Coordinates of the vertices of a five-pointed star I'm trying to draw a five-pointed star; I have one pair of coordinates (I currently have that at the center of the star) and the "width" of the star.
Now, I've tried a lot around, but I can't figure out a way to find all 10 coordinates just based on these numbers.
I also need to rotate the star at angle x, so i need a way to change the coordinates.
(the thing is done through a custom library in python, but i just need a way to get these coordinates)
 A: For the tips you want to have 5 points evenly spread around a cycle with radius $r$, so take $$\{(r\cos(2\pi k/5+\pi/2),r\sin(2\pi k/5+\pi/2)) \mid k=0,...,4\}$$Do the same for the inner five points, but use a smaller radius and an additional $+2\pi/10$ within $\cos$ and $\sin$ to make them half way between the tips. (I have added $\pi/2$ to make the first tip point up, instead of right...)

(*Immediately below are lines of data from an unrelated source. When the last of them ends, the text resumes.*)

Computed values

[r2SCAN] SrIrRhO6 (P312) (remark: doubtful): formation energy = -1.40 eV/atom
[HSE06] Mg2CrMn3S8 (R-3m), neutral S vacancy (next to 1 Cr, 1 Mg and 2 Mn), 28-atom cell, from the pure elements (remark: doubtful: it includes the strain energy of another functional's geometry): ΔEf = -0.10 eV
[PBEsol] Zr₂HfMoC₄ (P2/m): calculated energy gap = 0.00 eV
[r2SCAN] LaTi₃O₇ (P2₁/m), S substitutional on O (site 5 of 7), 1 of 28 replaced (remark: doubtful: the average over energy may be far from the value at the Fermi level itself, and can even change the other way): mean density of states in a window of roughly ±0.4 eV centred on EF = 0.304 states/eV per atom
[vdW-DF3-opt1] 4H-Ge, substitutional Rh (site 2 of 2), 1 of 32 replaced: calculated ε(lowest unoccupied) − ε(highest occupied) = 0.000 eV
[r2SCAN] Sc₈Se (P6̄2m), neutral Sc vacancy defect (13-fold site), Se-rich limit, 27-atom supercell: ΔEf = 1.79 eV
[N12] Fe₆BGe₂ (P6̄2m), Sb substitutional on Ge, 1 of 6 replaced (remark: doubtful: it includes the strain energy of another functional's geometry): ΔE_sub = 1.11 eV
[PBEsol] Mn2FeNi (I-4m2), (100) surface, 5.2 Å film (remark: doubtful): work function φ = 4.62 eV
[OFR2] Zr2S3 (R-3), Sc substituting for Zr (site 2 of 3), 1 in 16: mean density of states in a window of roughly ±0.4 eV centred on EF = 0.435 states/eV per atom
[r2SCAN] NaLiTaNbTe₄ (C2/m): average bond length from Nb to its 6 closest atoms = 2.819 Å, average bond length from Ta to its 6 closest atoms = 2.810 Å
[PET-OMat-S+D3(BJ) (machine-learned potential)] NaTaBr₆ (C2/m): formation energy = -1.34 eV/atom
[BEEF-vdW] AuCu₄ (Immm), neutral Cu vacancy defect (next to 4 Au and 8 Cu), 35 atoms per supercell: mean density of states in a window of roughly ±0.4 eV centred on EF = 0.290 states/eV per atom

First-principles data

K2CoO2F (space group P-3m1) | r²SCAN | ΔEf: -1.81 eV atom⁻¹
potassium tungsten oxide K2WO4 (space group I-42m) | HSE06 | ΔEf: -2.17 eV atom⁻¹ [experiment: K2WO4 (C2/m): formation enthalpy = -1582 kJ/mol (298.15 K, assessed thermochemical value)]
titanium platinum ruthenium silicide Ti2PtRuSi2 (space group Pmn21) | r²SCAN | ΔEf: -0.97 eV atom⁻¹
GaAl5NAs5 (space group P3m1) | r²SCAN | ΔEf: -0.53 eV atom⁻¹
silver indium selenide AgIn5Se8 (space group P-42m) | PET-MAD-S 1.6 (machine-learned potential) | ΔEf: -0.65 eV atom⁻¹
cesium aluminum telluride CsAlTe2 (space group C2/c) | LDA | ΔEf: -0.86 eV atom⁻¹
intermetallic NiCo4Pd (space group P2/m) | r²SCAN | ΔEf: 0.04 eV atom⁻¹
hafnium titanium germanide Hf3TiGe2 (space group Fmm2) | GGA-PBEsol | ΔEf: -0.68 eV atom⁻¹
SrSiAs2 (space group I-42d) | TM | ΔEf: -0.66 eV atom⁻¹
LiBaSrO6I (space group R3) | SCAN+rVV10 (remark: doubtful: it includes the strain energy of another functional's geometry) | ΔEf: -2.20 eV atom⁻¹
intermetallic Lu5Co4Cu (space group P4/mmm) | HSE06 (remark: doubtful) | ΔEf: -0.36 eV atom⁻¹
rubidium silver silicide RbAgSi2 (space group P4/mmm) | r²SCAN | ΔEf: 0.51 eV atom⁻¹
tungsten silicide WSi (space group P213) | rev-vdW-DF2 | ΔEf: -0.11 eV atom⁻¹
magnesium zinc oxide MgZnO2 (space group R-3m) | WC (remark: doubtful: it includes the strain energy of another functional's geometry) | ΔEf: -2.07 eV atom⁻¹
Pt5Ag (space group P4/mmm) | HSE06 | ΔEf: 0.00 eV atom⁻¹
indium aluminum nitride In5AlN6 (space group P3m1) | r2SCAN+SOC | ΔEf: -0.28 eV atom⁻¹
Ca2Cu2AsSb (space group P-6m2) | HSE06 | ΔEf: -0.85 eV atom⁻¹
vanadium hydride V2H (space group C2/m) | r²SCAN | ΔEf: -0.18 eV atom⁻¹
CaB2O4 (space group Cccm) | GGA-PBEsol | ΔEf: -2.71 eV atom⁻¹ [experiment: CaB2O4 (Pbcn): formation enthalpy = -2030.9 kJ/mol, or -3.007 eV/atom (single crystal, 298 K)]
Cs2TeO3 (space group P321) | GGA-PBEsol | ΔEf: -1.52 eV atom⁻¹
intermetallic Pd3AuInSn (space group P3m1) | LDA (remark: doubtful: it includes the strain energy of another functional's geometry) | ΔEf: -0.46 eV atom⁻¹
intermetallic TaZn (space group P4/mmm) | PET-MAD-S 1.6 (machine-learned potential) | ΔEf: -0.06 eV atom⁻¹
Lu2CN2O2 (space group P63/mmc) | revTPSS (remark: doubtful: it includes the strain energy of another functional's geometry) | ΔEf: -2.24 eV atom⁻¹
half-Heusler LiCdAs (space group F-43m) | PET-OMAD-S (machine-learned potential) | ΔEf: -0.47 eV atom⁻¹
Cs2RuZnC6N6 (space group Fm-3m) | HSE06 | ΔEf: -0.24 eV atom⁻¹
tantalum carbide Ta3C2 (space group P-3m1) | GGA-PBEsol | ΔEf: -0.61 eV atom⁻¹
intermetallic TaZr3 (space group Pmm2) | GGA-PBEsol | ΔEf: 0.13 eV atom⁻¹
magnesium gallium nitride Mg6Ga2N (space group Fm-3m) | optPBE-vdW | ΔEf: -0.31 eV atom⁻¹
Zn4GeSe5 (space group I4) | LDA | ΔEf: -0.41 eV atom⁻¹
Mg4GeSe5 (space group I4/m) | GGA-PBEsol | ΔEf: -1.05 eV atom⁻¹
AgCu2AsSe4 (space group I-42m) | HSE06 | ΔEf: -0.22 eV atom⁻¹
K2HfCl4Br2 (space group I4/m) | r2SCAN+D3(BJ)-ATM | ΔEf: -2.22 eV atom⁻¹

Ba5SnBi2 [Pnma] / r2SCAN / r2SCAN band gap without spin-orbit coupling: 0.67 eV
Pd1 S4 U2 [Fdd2] / r2SCAN / effective DOS N_v (T = 300 K): 1.1e+20 cm^-3 / energy separation to the next valence band of the same spin: 0.14 eV / energy distance to the opposite-spin VBM: 0.11 eV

DFT (r2SCAN) predicts that C substituting for P (site 1 of 2) in MgSb2P2O10 (space group P1) (1 in 6) has a substitution energy of 5.13 eV. r²SCAN+D3(BJ) predicts that a neutral Zr antisite on the Ti site in Zr$_{2}$TiS$_{6}$ (space group P$\bar{3}$m1, no. 164) (36-atom cell) has a calculated widest gap near the Fermi level of 0.640 eV and a calculated gap between filled and empty levels of 0.640 eV. HISS+SOC predicts that Sc$_{2}$ZrCoCu$_{2}$Al$_{3}$ (space group Amm2, no. 38) has a calculated band gap of 0.00 eV. GW (G₀W₀@HSE06) predicts that a neutral Ag antisite on the Na site (site 1 of 2) in Na$_{2}$ScAgF$_{6}$ (space group R3, no. 146) (30-atom cell) has a calculated widest gap near the Fermi level of 6.578 eV and a calculated gap between filled and empty levels of 6.578 eV. r²SCAN+rVV10 predicts that a Se substitutional on Nb in rhombohedral potassium metaniobate (1 in 9) has a substitution energy of 9.47 eV. DFT (r2SCAN) gives a (100)-oriented TaAlB surface (space group Cmcm, no. 63) (9.9 Å film) a mean distance to the nearest neighbour of 2.201 Å, a distance between the film's outermost nuclei of 8.417 Å and a shortest distance between two atoms of 1.696 Å. DFT (r2SCAN) gives Y$_{3}$Cu$_{4}$Si$_{3}$Ge (space group Imm2, no. 44) a formation energy of -0.69 eV/atom. HSEsol predicts that the (001) surface of InAlSe2 (space group C2/c) (7.4 Å film) has a calculated band gap of 1.99 eV. DFT (r2SCAN) gives a (0001)-oriented D024 ZrPt$_{3}$ surface (space group P6$_{3}$/mmc, no. 194) (16.2 Å film) a density of states within about 0.2 eV of the Fermi level of 0.366 states/eV per atom. DFT (LDA) predicts that ordered Sn$_{0.5}$Ge$_{0.5}$TeS (space group C2, no. 5) (remark: doubtful: the gap is so narrow that the bands may be inverted) has a mean electron effective mass of 0.24 m_e. DFT (r2SCAN) predicts that a Co substitutional on Ni in MgNi$_{2}$In$_{4}$ (space group R$\bar{3}$m, no. 166) (1 in 8) has a density of states within about 0.4 eV of the Fermi level of 0.500 states/eV per atom. DFT (r2SCAN) predicts that NbC (space group P-6m2) has a volume of 11.6 Å³/atom. When NbC (Fm-3m) is measured, the volume is 11.16 Å³/atom (diffraction). DFT (LDA) predicts that a Bi substitutional on Sb in Ca$_{6}$PdSb$_{2}$ (space group P$\bar{6}$2m, no. 189) (1 in 6) (remark: doubtful: it includes the strain energy of another functional's geometry) has a substitution energy of 0.36 eV. HISS predicts that the (10-10) surface of Sc3Ir2Co (space group P-3m1) (11.6 Å film) has a calculated band gap of 0.00 eV. HSEsol gives NpB12 (space group Fm-3m) a density of states within about 0.4 eV of the Fermi level of 0.093 states/eV per atom, a spin polarisation near the Fermi level of -13.25 % and a largest spin moment on one atom of 2.926 μB. rVV10 predicts that a 2D form of WSTe (space group Pm, no. 6) (1 layer) has a cleavage energy of 0.46 J/m2. DFT (LDA) predicts that a neutral Sc antisite on the Hf site in Sc$_{3}$HfZn$_{4}$ (space group P4/mmm, no. 123) (32-atom cell, from the pure elements) (remark: doubtful: it includes the strain energy of another functional's geometry) has a formation energy of -0.36 eV. DFT (PBEsol) gives Zr$_{2}$PdAl$_{2}$ (space group P4/mbm, no. 127) a lowest optical phonon at the zone centre (negative if imaginary) of 56.53 cm⁻¹. BEEF-vdW predicts that a (010)-oriented Co$_{3}$Si surface (space group Cmcm, no. 63) (11.0 Å film) has a density of states within about 0.2 eV of the Fermi level of 0.902 states/eV per atom, a spin polarisation near the Fermi level of -39.15 % and a largest spin moment on one atom of 1.768 μB. hybrid DFT (HSE06) gives a neutral Y vacancy in Sr$_{3}$MgY$_{3}$S$_{8}$ (space group R$\bar{3}$m, no. 166) (30-atom cell) a density of states within about 0.4 eV of the Fermi level of 0.195 states/eV per atom. optPBE-vdW predicts that a neutral Ni vacancy (site 2 of 2) in PtNi6Ge (space group P-6m2) (24-atom cell, from the pure elements) (remark: doubtful: it includes the strain energy of another functional's geometry) has a formation energy of 0.70 eV. DFT (r2SCAN) predicts that a (010)-oriented MnPt$_{6}$Zn$_{5}$ surface (space group Cmmm, no. 65) (18.1 Å film) (remark: not the ground state) has a net magnetic moment of 0.38 μB/atom. DFT (LDA) predicts that a Ga substitutional on Ti in CaTi$_{2}$O$_{4}$ (space group Cmcm, no. 63) (1 in 12) (remark: doubtful: it includes the strain energy of another functional's geometry) has a substitution energy of 3.53 eV. r²SCAN+D3(BJ) gives a Sn substitutional on P in copper selenophosphate (space group I$\bar{4}$2m, no. 121) (1 in 5) a substitution energy of -1.00 eV. DFT (LDA) predicts that a (100)-oriented Ag$_{3}$PSe$_{4}$ surface (space group Pmn2$_{1}$, no. 31) (7.8 Å film) (remark: doubtful: it includes the strain energy of another functional's geometry) has a surface energy of 0.39 J/m2. SCAN+rVV10 predicts that the (110) surface of RuO2 (space group P42/mnm) (15.8 Å film) (remark: doubtful: it includes the strain energy of another functional's geometry) has a surface energy of 1.69 J/m2. hybrid DFT (HSE06) predicts that KNaSmNbO$_{5}$ (space group P4/nmm, no. 129) has a largest spin moment on one atom of 4.987 μB. DFT (PBEsol) predicts that a (110)-oriented CaZnSn surface (space group F$\bar{4}$3m, no. 216) (4.7 Å film) has a surface energy of 0.84 J/m2. HSE12s predicts that the (100) surface of FePd2Ni5 (space group I4/mmm) (7.3 Å film) has a net magnetic moment of 1.04 μB/atom. DFT (r2SCAN) predicts that a neutral Sr-on-Ca antisite in SrCaNI (space group R3m) (28-atom cell, from the pure elements) has a formation energy of 0.16 eV. SevenNet-l3i5 (machine-learned potential) gives the (100) surface of dysprosium copper silicide DyCu₂Si₂ (space group I4/mmm) (film 7.8 angstroms in thickness) a surface energy of 1.50 J/m2. DFT (r2SCAN) gives YScAgZn (space group F$\bar{4}$3m, no. 216) a density of states within about 0.2 eV of the Fermi level of 0.729 states/eV per atom and a mean Fermi velocity of 4.282 10⁵ m/s.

A: Prett much the same approach provided already, but I've included a diagram and gave the information in degrees rather than radians.

As you can see in the image, the coordinates are generated on an inner and outer circle.  The radius of the smaller circle in the image is 2 units and the radius of the larger outer circle is 6 units.  Each coordinate on the outer circle is $72^\circ$ around the circle from the previous coordinate.  I started at $18^\circ$ so that a star point would be at $18^\circ+72^\circ=90^\circ$.  The inner circle coordinates started at $54^\circ$ because it is the median angle of $18^\circ$ and $90^\circ$.
Every coordinate is written $(r~cos(\Theta),~r~sin(\Theta))$